Extracted text:
[Start of section]

There is also a difference between saying someone is a witch (though I think it's really sexist to call Thatcher a witch, she was an evil Tory but it's nothing to do with her being a woman) and saying someone is the devil.

When you compare the two figures, the devil is a universal character that represents the underworld and all that is evil, whereas a witch is a fairly benign figure. This is why it has to be qualified as a wicked witch, as opposed to the good witch of the north. You don't get the good devil of the north and the wicked devil, it's just the devil.

I also think that parents shouldn't have to expect a highly politicised Punch and Judy. There are often 'baddies' but it's universal figures rather than anything too extreme.


The good devil's God :)
Thursday 29 September 2016 7.02am
Wasn't Punch and Judy always political?
Thursday 29 September 2016 9.13am
Zoe, stop being so PC.
Witches are both male and female.
Thatcher was not just an evil Tory, she was truly wicked and worked her magic and spells in destroying the miners and did so with great gusto.
Wicked witch suits her most admirably.
Much as I admire Corbyn he is going to have to weather much larger storms than being Mr Punch.
Thursday 29 September 2016 12.34pm
Thebunhouse wrote:
stop being so PC.

Why?
Zoe
Thursday 29 September 2016 9.14pm
Yes, I don't see any reason to not be PC. Being PC is about respecting others and being polite and considerate, along with not being a bigot. What's so wrong with that.

Men are not called witches, it's used for women along with terms like old hag. I'm from a mining village and both sides of my family were miners. For us Thatcher was the enemy, but I still see no reason to be sexist about her.
Thursday 29 September 2016 10.57pm
Zoe wrote:
Yes, I don't see any reason to not be PC. Being PC is about respecting others and being polite and considerate, along with not being a bigot. What's so wrong with that.
Men are not called witches, it's used for women along with terms like old hag. I'm from a mining village and both sides of my family were miners. For us Thatcher was the enemy, but I still see no reason to be sexist about her.

For quite some time, having an opinion on immigration was seen as bigoted and racist. Nothing wrong with PC when it's adopted correctly, you don't see kids with them dolls anymore and our jam is free from racist symbols. I mention them because they were two major points in my development as a kid.

PC can be used and abused though.

Anyway, Thatcher was an old battle axe...oh
Friday 30 September 2016 8.35am
To get back to Punch and Judy - there's a long tradition of children's entertainers including a few references or jokes to appeal to any adults present. They're supposed to go straight over the kiddies' heads and set the adults laughing. I've no idea what the context was in this particular show, but the performer seems to have misjudged it - it seems to have frightened (some of) the children, and offended (some of) the adults.

Punch is inherently anti-establishment, and totally non-PC himself. He throws the baby out of the window, beats his wife, defies the law (embodied in the policeman, the judge and the hangman) and even outwits the Devil himself to avoid retribution. (Not sure where the crocodile comes in.)

Corbyn can surely only be perceived as a 'red Devil' by the old Blairite Labour Party establishment - so by identifying him with the Devil, this Punch and Judy performer was supporting the establishment view - totally inappropriate in the context of the show!

From Wikipedia - this is what Charles Dickens said about it:
'In my opinion the street Punch is one of those extravagant reliefs from the realities of life which would lose its hold upon the people if it were made moral and instructive. I regard it as quite harmless in its influence, and as an outrageous joke which no one in existence would think of regarding as an incentive to any kind of action or as a model for any kind of conduct. It is possible, I think, that one secret source of pleasure very generally derived from this performance… is the satisfaction the spectator feels in the circumstance that likenesses of men and women can be so knocked about, without any pain or suffering.'

Actually, what about Nigel Farage as the Devil (Punch is a European immigrant, after all) and Jeremy Corbyn as the crocodile, attempting to seize Punch's ill-gotten profits (the sausages) for the public benefit?

[End of section]

What is needed: In the forum thread about Punch and Judy, which three figures are said to embody the law that Punch defies?

Record excerpts:
[Start of section]

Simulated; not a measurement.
{"formula": "TaNi9Si2", "space_group": "P4/mmm", "property": "relaxed structure and formation energy", "method": {"name": "r²SCAN", "program": "dft", "known_error": "On alloys and other crystals with few anions or none in our tests, it missed measured formation enthalpies by 0.05 eV per atom and volumes by 1.5% on average. Its competing phases and elements may have used any of our builds. Put on one zero, their energies agreed within 0.13 meV per atom in nine of ten, but about one magnetic run in fifty ended in another state."}, "notes": ["A learned potential took the relaxation's first steps, and DFT finished it. No distortion of lower symmetry was looked for, except any that an order of spins or orbitals brings, so the crystal may be unstable against one.", "The values with spin–orbit coupling rest on a further run, with no atom moved. All the others leave it out.", "The hull is built from a list of measured and predicted phases of these elements, in the same method. Most of those were relaxed by a learned potential and then loosely by DFT, which in a few left the potential's cell as it was.", "In our tests the cohesive energies of 22 transition metals missed by 0.4 eV per atom on average, and a compound carries its elements' errors in proportion.", "The states at the Fermi level are averaged over about 0.1 eV.", "A label such as Ni1 counts that element's sites, in the structure's order.", "The formation energy is relative to bcc Ta, ferromagnetic fcc Ni and diamond Si.", "Our list of phases has no other structure of this formula, so none was compared."], "values": {"formation_energy_eV_per_atom": -0.391, "energy_above_hull_meV_per_atom": 14, "cohesive_energy_eV_per_atom": 5.32, "band_gap_eV": 0.0, "states_at_fermi_level_per_eV_per_atom": 0.3, "unenhanced_sommerfeld_coefficient_mJ_per_K2_per_mol_of_atoms": 0.72, "density_g_per_cm3": 9.67, "volume_Å3_per_atom": 10.95, "magnetic_order": "none", "formation_energy_with_spin_orbit_eV_per_atom": -0.393, "band_gap_with_spin_orbit_eV": 0.0, "states_at_fermi_level_with_spin_orbit_per_eV_per_atom": 0.3, "dimensions_of_bonding": 3, "is_polar": false, "nearest_neighbours_Å": {"Ni–Si": 2.43, "Ni–Ni": 2.45, "Ta–Ni": 2.5}, "neighbours": {"Ta": "12 Ni (4 at 2.50 and 8 at 2.55 Å) [cuboctahedron]", "Ni1": "4 Ta at 2.50 Å and 8 Ni at 2.55 Å [cuboctahedron]", "Ni2": "4 Si at 2.43 Å and 8 Ni (4 at 2.45 and 4 at 2.50 Å) [cuboctahedron]", "Ni3": "8 Ni at 2.45 Å and 4 Si at 2.50 Å [cuboctahedron]", "Ni4": "8 Ni (2 at 2.45, 4 at 2.50 and 2 at 2.55 Å), 2 Si at 2.48 Å and 2 Ta at 2.55 Å [cuboctahedron]", "Si": "12 Ni (4 at 2.43, 4 at 2.48 and 4 at 2.50 Å) [cuboctahedron]"}, "shortest_distances_of_other_pairs_Å": {"Si–Si": 3.33, "Ta–Ta": 3.54, "Ta–Si": 3.57}, "lowest_mixture_of_other_formulas": [{"formula": "Ni3Si", "space_group": "Pm-3m", "share_of_atoms": 0.667, "formation_energy_eV_per_atom": -0.437, "structure_is_from": "the Materials Project"}, {"formula": "TaNi3", "space_group": "I4/mmm", "share_of_atoms": 0.333, "formation_energy_eV_per_atom": -0.341, "structure_is_from": "the Materials Project"}], "energy_above_that_mixture_meV_per_atom": 14}, "structure": {"cell": {"a": 3.542, "c": 10.473}, "sites": [["Ta", "1a", 0, 0, 0], ["Ni", "1c", 0.5, 0.5, 0], ["Ni", "2e", 0, 0.5, 0.5], ["Ni", "2h", 0.5, 0.5, 0.3379], ["Ni", "4i", 0, 0.5, 0.1757], ["Si", "2g", 0, 0, 0.3409]], "relaxed_in": "r²SCAN", "before_relaxation": {"source": "a calculated one from the Alexandria database", "space_group": "P4/mmm", "cell": {"a": 3.579, "c": 10.614}, "sites": [["Ta", "1a", 0, 0, 0], ["Ni", "1c", 0.5, 0.5, 0], ["Ni", "2e", 0, 0.5, 0.5], ["Ni", "2h", 0.5, 0.5, 0.3375], ["Ni", "4i", 0, 0.5, 0.1752], ["Si", "2g", 0, 0, 0.3414]]}}, "notes_on_the_results": {"notes": ["The relaxed crystal is itself among the listed phases, one from Alexandria.", "No lower state came from starting with parallel or opposed spins."]}, "run_times": {"relaxation_and_ground_state": ["The learned potential PET-OMat, first guess at the structure, which DFT may not use (12 atoms): 11 s on 4 vCPUs (AMD EPYC).", "r²SCAN single point, 9 runs (12 atoms): from 12 s (256 k-points, light settings) to 34 s (256 k-points, spin-polarised, light settings) on 4 vCPUs (AMD EPYC), summing to 3.0 min.", "r²SCAN single point, 2 runs (24 atoms, 128 k-points, spin-polarised, light settings): 14 to 25 s each on 16 vCPUs (AMD EPYC).", "r²SCAN relaxation (12 atoms, 288 k-points, 5 steps): 12 s on 16 vCPUs (AMD EPYC).", "r²SCAN single point with band energies (12 atoms, 324 k-points, bands at 164 k-points): 10 s on 16 vCPUs (AMD EPYC).", "r²SCAN single point with density of states (12 atoms, 128 k-points, 1,024-point k-mesh for the density of states): 20 s on 4 vCPUs (AMD EPYC).", "r²SCAN+SOC single point with density of states (12 atoms, 128 k-points, 1,024-point k-mesh for the density of states): 25 s on 16 vCPUs (AMD EPYC).", "Together these used 37 vCPU-minutes."]}}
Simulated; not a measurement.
{"formula": "RbMnSnBr5", "space_group": "C2/c", "property": "magnetic ordering temperature, exchange couplings and magnons", "method": {"name": "r²SCAN+U+rVV10 (U = 1.7 eV on Mn) fit to collinear orders' energies, with a classical Monte Carlo", "program": "The DFT code and UppASD 6.0.2", "known_error": "On oxides and fluorides with a U it was mostly too low, and came within a quarter of the measured ordering temperature for 7 of 9 in our first test but only 1 of 11 in a second, where it gave 0.1 to 2 times the measured one, and it was far too high for a ferromagnetic iodide."}, "notes": ["The couplings are from the energies of collinear orders, with the relaxed crystal held. 12 runs were made, in cells of up to 32 atoms. The k-meshes have 8 to 27 points.", "The Curie–Weiss temperature is much rougher than an ordering temperature, and can have the wrong sign where couplings compete.", "With the same couplings, quantum spins S would have mean-field and Curie–Weiss temperatures (S + 1)/S times as large as these classical ones.", "With a U the couplings and magnons may still be too strong. Classical spins order too low, which can hide that in the temperature.", "The values leave out spin–orbit coupling.", "The remaining notes are on the crystal's structure and ground state.", "In our tests on five chlorides and bromides, the gap in r²SCAN with a U was up to 1.5 eV too narrow.", "r²SCAN+U+rVV10 can choose the wrong magnetic order, or give one to a crystal that really has none."], "caution": "Some of these results are doubtful; see the notes after them.", "values": {"neel_temperature_K": null}, "structure": {"cell": {"a": 9.472, "b": 12.869, "c": 10.282, "beta": 113.13}, "sites": [["Rb", "4e", 0, 0.3557, 0.25], ["Mn", "4e", 0, 0.6845, 0.25], ["Sn", "4a", 0, 0, 0], ["Br", "4e", 0, 0.0964, 0.25], ["Br", "8f", 0.1257, 0.2099, 0.6204], ["Br", "8f", 0.1773, 0.4286, 0.9494]], "relaxed_in": "r²SCAN+U+rVV10 (U = 1.7 eV on Mn)", "starting_structure": "a calculated one from the Alexandria database"}, "ground_state": {"method": "r²SCAN+U+rVV10", "program": "dft", "energy_above_hull_meV_per_atom": 77, "magnetic_order": "antiferromagnetic"}, "notes_on_the_results": {"notes": ["The fit is too poor for any of the figures below to be given as a value. Such a misfit comes from couplings of more than two spins, from orbitals that are filled differently in different orders, or from longer couplings than could be fitted.", "They are fitted to E = −Σ J e·e over pairs of unit vectors, so a positive J favours parallel spins. There are 4 couplings, out to 8.4 Å, which take in those of longer bonds. Of the couplings, 3 are too small to tell from none, and taken as none. The fit misses the energies by 0.37 meV per spin, where those energies span 1.6 meV per spin. The spins are Mn 5.0 μB, by the orders' net moments.", "The chief couplings in meV, each with the first atom's number of such neighbours and how their spins lie: Mn–Mn −0.57 (2 at 7.00 Å, opposed).", "All of one atom's couplings add up to: Mn +1.13 meV. In such a sum each counts as positive where it favours this order. In the model, parallel spins lie 1.1 meV per spin above this order, with the structure held.", "In the model this order is stable against every small turn, so no spiral, canting or other order lies lower.", "In a classical Monte Carlo (UppASD) it orders at 0.14 K, against 4.4 K in mean field. Its couplings of over a twentieth of the strongest join the spins only into chains. The Monte Carlo's figure then rests on what little holds the order together, and on the shape of the sample that was simulated, so it isn't given as a value. Whether and where the real crystal orders would also depend on quantum fluctuations and on the anisotropy, which is left out. The Curie–Weiss temperature is −4.4 K for these classical spins.", "Magnons, by UppASD's linear spin-wave theory without anisotropy: their band is 0.45 meV wide, and long waves travel at 0.35 km/s in the fastest direction. The long waves' speed in the slowest direction couldn't be settled."]}, "run_times": {"this_property": ["r²SCAN+U+rVV10 single point, 12 runs (spin-polarised): from 12 s (16 atoms, 3×3×3 k-mesh) to 37 s (32 atoms, 12 k-points) on 16 vCPUs, summing to 4.6 min.", "UppASD, classical Heisenberg Monte Carlo temperature scan with the model's ground state and spin waves (2 spins and 2 couplings per cell, supercells of some thousands of spins): 38 s on 16 vCPUs (AMD EPYC).", "Together these used 83 vCPU-minutes."]}}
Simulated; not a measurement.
{"formula": "VCo3In2", "space_group": "P4/mmm", "property": "relaxed structure and formation energy", "method": {"name": "r²SCAN", "program": "dft", "known_error": "On magnetic metals in our tests, it missed measured formation enthalpies by 0.08 eV per atom and volumes by 2% on average. Its competing phases and elements may have used any of our builds. Put on one zero, their energies agreed within 0.13 meV per atom in nine of ten, but about one magnetic run in fifty ended in another state."}, "notes": ["The hull is built from a list of measured and predicted phases of these elements, in the same method. Most of those were relaxed by a learned potential and then loosely by DFT, which in a few left the potential's cell as it was.", "In our tests the cohesive energies of 22 transition metals missed by 0.4 eV per atom on average, and a compound carries its elements' errors in proportion.", "The states at the Fermi level are averaged over about 0.1 eV.", "A label such as Co1 counts that element's sites, in the structure's order.", "Our list of phases has no other structure of this formula, so none was compared.", "r²SCAN puts the magnetic metals Cr, Fe and Co too low in energy beside many of their compounds, so one that has been made can seem unstable, most of all where that element is among its competing phases. In our tests, the formation energies of CoSb, Co₂P, Zr₂Co, HfCo₂, FeGe, FeSi and Cr₃Si lay about 0.1 to 0.2 eV per atom above measured ones, but those of Pt's alloys with Cr or Fe (CrPt₃, FePt, FePt₃ and Fe₃Pt) lay about as far below.", "r²SCAN can give a metal moments that are too large, or that the real one lacks, and can choose the wrong order."], "caution": "Some of these results are doubtful; see the notes after them.", "values": {"formation_energy_eV_per_atom": 0.042, "energy_above_hull_meV_per_atom": 102, "cohesive_energy_eV_per_atom": 3.9, "band_gap_eV": 0.0, "states_at_fermi_level_per_eV_per_atom": 0.56, "unenhanced_sommerfeld_coefficient_mJ_per_K2_per_mol_of_atoms": 1.32, "density_g_per_cm3": 9.0, "volume_Å3_per_atom": 14.06, "magnetic_order": "ferrimagnetic", "kind_of_order_is_decided_in_this_method": false, "net_moment_μB_per_formula_unit": 0.21, "dimensions_of_bonding": 3, "is_polar": false, "nearest_neighbours_Å": {"V–Co": 2.49, "Co–In": 2.68}, "neighbours": {"V": "8 Co at 2.49 Å, 2 In at 3.00 Å and 4 V at 3.02 Å", "Co1": "8 In at 2.68 Å and 4 Co at 3.02 Å", "Co2": "4 V at 2.49 Å, 5 Co (1 at 2.56 and 4 at 3.02 Å) and 4 In at 2.74 Å", "In": "8 Co (4 at 2.68 and 4 at 2.74 Å), 1 V at 3.00 Å and 4 In at 3.02 Å"}, "lowest_mixture_of_other_formulas": [{"formula": "V2In5", "space_group": "P4/mbm", "share_of_atoms": 0.467, "formation_energy_eV_per_atom": -0.106, "structure_is_by_analogy": true}, {"formula": "Co", "share_of_atoms": 0.467}, {"formula": "VCo", "space_group": "Pm-3m", "share_of_atoms": 0.067, "formation_energy_eV_per_atom": -0.155, "structure_is_from": "the Materials Project"}], "energy_above_that_mixture_meV_per_atom": 102}, "structure": {"cell": {"a": 3.022, "c": 9.237}, "sites": [["V", "1a", 0, 0, 0], ["Co", "1d", 0.5, 0.5, 0.5], ["Co", "2h", 0.5, 0.5, 0.1386], ["In", "2g", 0, 0, 0.3248]], "relaxed_in": "r²SCAN", "before_relaxation": {"source": "a guess, made by putting other elements into a known structure and scaling its cell", "space_group": "P4/mmm", "cell": {"a": 2.88, "c": 9.907}, "sites": [["V", "1a", 0, 0, 0], ["Co", "1d", 0.5, 0.5, 0.5], ["Co", "2h", 0.5, 0.5, 0.1921], ["In", "2g", 0, 0, 0.3434]]}}, "notes_on_the_results": {"notes": ["DFT reaches this structure both by itself and after a learned potential has taken the relaxation's first steps. No distortion of lower symmetry was looked for, except any that an order of spins or orbitals brings, so the crystal may be unstable against one.", "Another order lies about as low in the rougher runs, and the net moment is small, so the kind of order isn't decided.", "The crystal's relaxation moved far from the starting structure.", "The formation energy is relative to bcc V, ferromagnetic fcc Co (lower in r²SCAN than its usual form) and tetragonal In."]}, "run_times": {"relaxation_and_ground_state": ["The learned potential PET-OMat, first guess at the structure, which DFT may not use (6 atoms): 9 s on 4 vCPUs (AMD EPYC).", "r²SCAN single point, 18 runs: from 8 s (6 atoms, 486 k-points, light settings) to 27 s (12 atoms, 324 k-points, spin-polarised, light settings) on 4 vCPUs (AMD EPYC), summing to 5.5 min.", "r²SCAN single point, 8 runs (12 atoms, spin-polarised): from 12 s (512 k-points) to 22 s (528 k-points) on 16 vCPUs (AMD EPYC), summing to 2.3 min.", "r²SCAN relaxation, 8 runs (spin-polarised): from 10 s (6 atoms, 486 k-points, 6 steps) to 41 s (12 atoms, 242 k-points, 7 steps) on 16 vCPUs (AMD EPYC), summing to 2.7 min.", "r²SCAN relaxation (6 atoms, 196 k-points, spin-polarised, 8 steps): 27 s on 4 vCPUs (AMD EPYC).", "r²SCAN single point, 4 runs (spin-polarised): from 38 s (12 atoms, 256 k-points, light settings) to 2.2 min (6 atoms, 512 k-points, light settings) on 4 vCPUs (AMD EPYC), summing to 6.2 min.", "r²SCAN single point (12 atoms, 256 k-points, spin-polarised, light settings): 86 s on 16 vCPUs (AMD EPYC).", "r²SCAN single point, with its SCF unconverged (12 atoms, 256 k-points, spin-polarised, light settings): 4.5 min on 4 vCPUs (AMD EPYC).", "r²SCAN single point with band energies (12 atoms, 512 k-points, bands at 162 k-points, spin-polarised): 43 s on 16 vCPUs (AMD EPYC).", "Together these used 3.0 vCPU-hours."]}}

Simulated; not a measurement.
{"formula": "Y4Co7Sn6", "space_group": "Im-3m", "property": "Mössbauer parameters", "of": {"nucleus": "119Sn"}, "method": {"name": "r²SCAN", "program": "dft", "known_error": "In our tests its isomer shifts missed 27 measured ones by 0.12 mm/s on average, and its splittings were typically a quarter off, and too large for tin(II)."}, "notes": ["The parameters are for atoms at rest. Velocities are for the γ ray of 23.87 keV. The splitting has the sign of eQVzz, for the excited level's tabulated quadrupole moment Q of −132 mb (Stone, IAEA, INDC(NDS)-0833, 2021).", "The hyperfine field rests on the calculated magnetic order, leaves out its orbital and dipolar parts, and isn't given as a value. At Sb in Pd₂MnSb it was 15% too large (Phys. Rev. C 13, OSTI 7362589).", "The isomer shift is against CaSnO₃ or SnO₂, from the density at the nucleus by a straight line that is fitted to the measured shifts of 27 sites. How well it ranks similar crystals hasn't been tested.", "Spin–orbit coupling is left out, which can move the gradients at and beside Sn. In our tests it moved some heavy elements' by next to nothing, and Bi's in Bi₂Se₃ by over half.", "The gradients are those of the magnetic state, whose order, uneven filling of the orbitals or slight distortion can give a site a gradient or an asymmetry that the structure's symmetry forbids.", "A range runs over a site's atoms, which the magnetic state makes differ.", "The remaining notes are on the crystal's structure and ground state.", "r²SCAN puts the magnetic metals Cr, Fe and Co too low in energy beside many of their compounds, so one that has been made can seem unstable, most of all where that element is among its competing phases.", "r²SCAN can give a metal moments that are too large, or that the real one lacks, and can choose the wrong order."], "caution": "The crystal's structure or ground state is in some doubt; see the notes after the results.", "values": {"sites": {"Sn": {"isomer_shift_mm_per_s": 1.77, "quadrupole_splitting_mm_per_s": {"from": -0.89, "to": -0.7}, "Vzz_1e21_V_per_m2": {"from": 8.4, "to": 10.7}, "asymmetry": {"from": 0.06, "to": 0.09}, "Vzz_axis": "along ⟨100⟩ (towards a neighbouring Co)", "contact_hyperfine_field_T": null}}}, "structure": {"cell": {"a": 8.62}, "sites": [["Y", "8c", 0.25, 0.25, 0.25], ["Co", "2a", 0, 0, 0], ["Co", "12d", 0.25, 0, 0.5], ["Sn", "12e", 0.3167, 0, 0]], "relaxed_in": "r²SCAN", "starting_structure": "a guess, made by putting other elements into a known structure and scaling its cell"}, "ground_state": {"method": "r²SCAN", "program": "dft", "energy_above_hull_meV_per_atom": 144, "magnetic_order": "antiferromagnetic"}, "notes_on_the_results": {"notes": ["At Sn the calculation gives a contact hyperfine field of size 2.6 to 9.9 T.", "By Löwdin's projections, Sn's valence shell holds 1.40 s and 3.15 p electrons, of which the p orbital along the axis of Vzz holds 0.95 electrons, and the two across it 1.10 each on average. These counts move charge from anions to cations, so they compare only between sites with like neighbours, and to about 0.03 electron. In our tests an imbalance of under 0.2 electron followed the gradient poorly. In a few test crystals an s electron was worth about +3.6 mm/s of shift, and a p electron −0.4.", "The remaining notes are on the crystal's structure and ground state.", "A non-collinear magnetic order, of which none was calculated, is likely to be lower.", "In its magnetic order, a distortion strains the crystal by up to 0.3%, which is averaged out in the structure that is given."]}, "run_times": {"this_property": ["r²SCAN single point with electric field gradients (34 atoms, 150 k-points, spin-polarised): 24 min on 32 vCPUs (Intel Xeon).", "r²SCAN single point with electric field gradients (34 atoms, 96 k-points, spin-polarised): 17 min on 16 vCPUs (Intel Xeon).", "r²SCAN single point with electric field gradients, with its SCF unconverged, 2 runs (34 atoms, 96 k-points, spin-polarised): 5.5 to 6.6 min each on 16 vCPUs.", "r²SCAN single point (34 atoms, 128 k-points, spin-polarised): 5.8 min on 16 vCPUs (Intel Xeon).", "Together these used 22 vCPU-hours."]}}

[End of section]

Answer: The policeman, the judge and the hangman.